Southern Research Institute’s new building sets incubator to boost revenue

BIRMINGHAM, Alabama — The construction of a new, $4.6 million engineering building by Southern Research Institute signals a change in emphasis at the nonprofit’s engineering and defense contracting arm, the head of the division says.

About a third of the new building and its laboratories will be used as an incubator for spinoff businesses as the company moves to boost the amount of revenue it gets from the intellectual property it develops, said Mike Johns, vice president for the division.

Intellectual property revenue now represents a small minority of total revenue at the engineering division, which this year is expected to reach about $32 million, he said.

While Southern Research is best known for drug development, the engineering division develops technology for utility companies, the military, NASA, the U.S. Department of Energy and aerospace companies, among others.
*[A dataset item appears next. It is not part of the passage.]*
Simulation summary

According to PBEsol, perovskite-phase CaTiO3 with Y occupying 1 of the Ti sites and F occupying 1 of the O sites in 8 formula units (stress-free P1 structure, lowest-energy arrangement identified) (remark: not checked against measurements) has a frequency of the lowest optical mode at Γ in the 40-atom cell without LO-TO splitting of 85 cm^-1 and an ω_max(Γ) (optical modes, 40-atom cell, no LO-TO splitting) of 798 cm^-1. According to r2SCAN+rVV10, NH3 adsorbed on bare monoclinic HfO2(-111) (coverage 0.76 per nm², intact) has a length of the shortest adsorbate-to-surface N-Hf bond of 2.35 Å, a shortest H-bond distance r(H···O), adsorbate N-H donor of 2.21 Å and a largest Δr(N–H) upon adsorption of 0.012 Å. At the RPBE//rev-vdW-DF2 level, SiCl3N(C(CH3)(NCH3))(CH3) adsorbed on Ni-terminated δ-Ni2Si(100) (axes b < a < c) (remark: the same calculation in rev-vdW-DF2 missed its lab check; a lower, chelated state may have been missed; some starts fell apart, so it may be short-lived) shows an adsorption energy (negative values indicate binding) of 0.17 eV and an E_f vs. CH4(g), NH3(g), SiH4(g), HCl(g) and H2(g) of 3.11 eV. At the rev-vdW-DF2 level, AlI2 on Mo(111) shows a d(Al_ads–Mo_surf), shortest of 2.65 Å, a d(I_ads–Mo_surf), shortest of 2.76 Å and a length of the longest Al-I bond within the adsorbed species of 2.88 Å. At the optB88-vdW//rev-vdW-DF2 level, the reaction Al(C2H5)2Cl* → Al(C2H5)Cl* + C2H5* on Al/Rh-terminated RhAl(110) (remark: this method puts whole depositions too far uphill) shows an energy change of the surface reaction, each species adsorbed on its own of -0.13 eV. According to transition-state theory on RPBE//r2SCAN+rVV10, the reaction Cl* + H* → HCl(g) (recombinative desorption) at neighbouring atoms of two dimers in one row (Si-Cl and Si-H) on otherwise clean Si(001) 2×1 surface with one Ga atom in the nearest equivalent outermost-layer site not bonded to the site (2.36 nm² surface cell) (remark: r2SCAN+rVV10 missed its lab check on barriers; the products lie above the transition state; the saddle may be that of another motion) has a log k (base 10, s⁻¹), 400 °C of -0.9, a log k (base 10, s⁻¹), 600 °C of 2.8, a log k (base 10, s⁻¹), 800 °C of 5.0 and a log k (base 10, s⁻¹), 1000 °C of 6.6. According to r2SCAN + T-matrix and Boltzmann transport, the point defect Sb(Si) in 4H-SiC (4H phase, defect on the Si h site, charge state +1, without free-carrier scattering, orientationally averaged) (remark: this method missed its lab check on dopants that give free carriers; the defect's scattering is probably a little low) has a defect density required to reduce the lattice thermal conductivity by 10% at 300 K of 1.6e+18 cm^-3 and a defect density required to reduce the lattice thermal conductivity by 50% at 300 K of 4.7e+19 cm^-3. At the RPBE level, an Ir adatom on Ta(100) (remark: the same calculation in r2SCAN+rVV10 missed its lab check on barriers) shows a ΔE_hop, easy direction of 2.047 eV and an exchange diffusion barrier with a surface atom of 2.023 eV. At the transition-state theory on r2SCAN+rVV10 level, the reaction WF6 → WF5* + F* on bare (0001) face of ruthenium (1.01 nm² supercell, gas pressure 10 Pa) (remark: this method missed its lab check on sticking probabilities; a higher saddle may lie on the way; the product can fall back, so it assumes a further step that takes 1 s) shows a lg(r_net / s⁻¹) per site, competing pathways excluded, T = 150 °C of 4.0, a lg(r_net / s⁻¹) per site, competing pathways excluded, T = 250 °C of 2.5, a lg(r_net / s⁻¹) per site, competing pathways excluded, T = 350 °C of 0.1 and a lg(r_net / s⁻¹) per site, competing pathways excluded, T = 450 °C of -1.6. At the r2SCAN-D4//ωB97X-D3(BJ) level, gaseous RhCp(C4H6) (name: (butadiene)(cyclopentadienyl)rhodium) (remark: not checked against measurements; the ion is at best metastable) shows an adiabatic electron affinity of -0.18 eV and a vertical detachment energy of the anion of 0.60 eV. According to scalar-relativistic ωB97M-V, an isolated pair of neutral B atoms (lowest electronic state found, relative to the separate atoms) (remark: not checked against measurements) has a V(r = 0.6 Å) of 52.09 eV, a V(r = 0.7 Å) of 34.09 eV, a V(r = 0.8 Å) of 21.97 eV, a V(r = 0.9 Å) of 13.40 eV, a V(r = 1 Å) of 7.711 eV and a V(r = 1.1 Å) of 3.035 eV. According to r2SCAN+rVV10, the Al(110) surface carrying 2.2 adsorbed hydrogen atoms per nm², with no termination before adsorption (0.90 nm² surface cell) (remark: from a provisional projection) has a ⟨ICOHP⟩ of H–Al bonds, added H bound to 1 Al of -5.40 eV and a mean ICOBI per H–Al bond, added H with 1 Al neighbors of 0.85.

Foundation work recently began for the new building, which will be built adjacent to the existing engineering research facility at 757 Tom Martin Drive, just off Lakeshore Drive in Birmingham. The new 18,000 square-foot building will sit on 44 pilings that go as deep as 56 feet to support a “large structures lab” where scientists and engineers will test everything from satellite hardware to utility poles. The lab will be large enough to accommodate large sections of aircraft, an unusual feature for labs outside of university settings.

“This is going to allow us to keep expanding at the rate we’re expanding now,” Johns said. “We’ve pushed the boundaries of this (existing) building. Right now, if I were to hire a top level person, I’d have to put them in a cubicle.”

Unlike the well-known drug division, which operates from a very visible Southside campus, the engineering division has escaped the notice of many because of its location and the nature of its work, Johns said.

Much of the division’s business is sensitive work on military contracts, including the development of sensors mounted on aircraft. That work has its roots in the 2003 Columbia space shuttle disaster.

The Columbia was destroyed on re-entry because of damage to a wing caused by a piece of insulating foam that broke away from the craft on launch. Southern Research helped NASA develop imagery equipment that was placed on an airplane and used to look for similar damage during the ascent of the shuttle Discovery when launches were resumed two years later, Johns said.

The institute also is working on development of heat-resistant materials that likely will be used on the next-generation spacecraft that ultimately will replace the shuttle, he said.

The engineering division sits on a spacious, tree-lined 52-acre campus that leaves room for considerable growth, and plans call for the construction of a third building in five years should revenue meet expectations of 10 percent annual growth. The division now employs about 130 of Southern Research’s total workforce of 530, which is scattered among facilities in Alabama, North Carolina, Maryland and Louisiana.

As a nonprofit, the institute relies in part on grants and charitable contributions, Johns said, but in part because of hard economic times also intends to better capitalize on the intellectual property that results from its research.

“We’ve done that very well over the years on the drug development side,” he said.